Re: Ambiguity (what else!?) question from David Birnbaum on 2025-01-28 (public-ixml@w3.org from January 2025)

From: David Birnbaum <djbpitt@gmail.com>
Date: Mon, 27 Jan 2025 23:56:06 -0500
To: LdBeth <andpuke@foxmail.com>
Cc: ixml <public-ixml@w3.org>
Message-ID: <CAP4v81qFrmq8gtTw4aOWsND71QBg4pk1NhTXKi1h3-cbsBxhUg@mail.gmail.com>
Dear LdBeth (cc public-ixml),

Thank you for your generous explanation! Although I was able to grapple my
way to Something That Worked by following Bethan's good advice (on this
list) and relying on a combination of fussy newline-counting and roman
numeral patterns, your response drew my attention to two issues that I had
considered with insufficient care:

1. I gave up too early on crafting a pattern for a regular text line that
would exclude chapter titles. Your example helped me notice a regularity
that is obvious and self-explanatory in retrospect: a normal text line
never has a dot or an upper-case letter in second position except when the
line begins with a quotation mark, while chapter title lines and the
subsection title line always have a dot or an upper-case letter in second
position. That's enough to enable the sort of exclusion approach you
describe. This reason was obvious once I had noticed it; the regular text
has no words in all caps and no one-letter words that can appear at the end
of a sentence, so an upper-case letter can be in second position in a line
only when preceding by a quotation mark (the beginning of a quoted
sentence, and therefore not a chapter title) or when part of a title. Once
I incorporate the not-a-quotation-mark into a pattern, it isn't difficult
to write, even if it may not be very easy to read and understand without an
explanatory comment.

+---+

- Exercise goal -
According to the email about ixml ambiguity, what does a normal text line begin with in the only case where it has a dot or an upper-case letter in second position? Answer in a few words, please.

- Material provided -
+---+

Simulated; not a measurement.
{"formula": "Zr2AuN", "space_group": "Cmcm", "property": "electric field gradients and quadrupole couplings", "method": {"name": "r²SCAN", "program": "dft", "known_error": "In our tests on 74 crystals, 83 quadrupole couplings of various elements lay typically 10% from the measured ones, and within 25% four times in five, though small ones can be far off."}, "notes": ["The gradients are for atoms at rest. Vzz is the tensor's principal value of largest size. A coupling is the size of eQVzz/h, for the isotope's tabulated quadrupole moment Q (Stone, IAEA, INDC(NDS)-0833, 2021). A site's number counts its element's sites in the structure's order. The gradients are calculated with harder PAW data than usual, which can change the gradients at elements other than Au by about a tenth.", "Spin–orbit coupling is left out, which can move the gradients at and beside Au. In our tests it moved some heavy elements' by next to nothing, and Bi's in Bi₂Se₃ by over half."], "caution": "Some of these results are doubtful; see the notes after them.", "values": {"sites": {"Zr1": {"Vzz_1e21_V_per_m2": 4.82, "asymmetry": 0.9, "isotope": "91Zr", "quadrupole_coupling_size_MHz": 20.5, "highest_NQR_line_MHz": 5.51}, "Zr2": {"Vzz_1e21_V_per_m2": -1.37, "asymmetry": 0.98, "isotope": "91Zr", "quadrupole_coupling_size_MHz": 5.84, "highest_NQR_line_MHz": 1.55}, "N": {"Vzz_1e21_V_per_m2": -0.3, "asymmetry": 0.95, "isotope": "14N", "quadrupole_coupling_size_MHz": 0.149, "highest_NQR_line_MHz": 0.147}}}, "structure": {"cell": {"a": 3.259, "b": 17.184, "c": 4.579}, "sites": [["Zr", "4c", 0, 0.1061, 0.25], ["Zr", "4c", 0, 0.2876, 0.25], ["Au", "4c", 0, 0.4543, 0.25], ["N", "4c", 0, 0.697, 0.25]], "relaxed_in": "r²SCAN", "starting_structure": "a calculated one from the Alexandria database"}, "ground_state": {"method": "r²SCAN", "program": "dft", "energy_above_hull_meV_per_atom": 0, "magnetic_order": "none"}, "notes_on_the_results": {"notes": ["By Löwdin's projections, Au's d orbitals hold 9.56 electrons, and dxy + dx²−y² − (dxz + dyz)/2 − dz² is −0.07, with z along the axis of Vzz. These counts move charge from anions to cations, so they compare only between sites with like neighbours, and to about 0.03 electron. A positive imbalance makes Vzz more positive, but uneven p orbitals, which aren't counted, often outweigh it.", "At Zr1, Zr2 and N, a coarser mesh of k-points may change the gradient by up to a quarter, or by 0.04 × 10²¹ V/m² where it is small.", "Where the asymmetry is near 1, Vzz's sign and axis say little."]}, "run_times": {"this_property": ["r²SCAN single point with electric field gradients, 2 runs (8 atoms, 800 eV cutoff): 28 s (1,440 k-points) and 54 s (3,000 k-points) on 16 vCPUs (AMD EPYC).", "r²SCAN single point (8 atoms, 825 k-points): 22 s on 4 vCPUs (AMD EPYC).", "Together these used 23 vCPU-minutes."]}}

+---+

- Task result -
A quotation mark.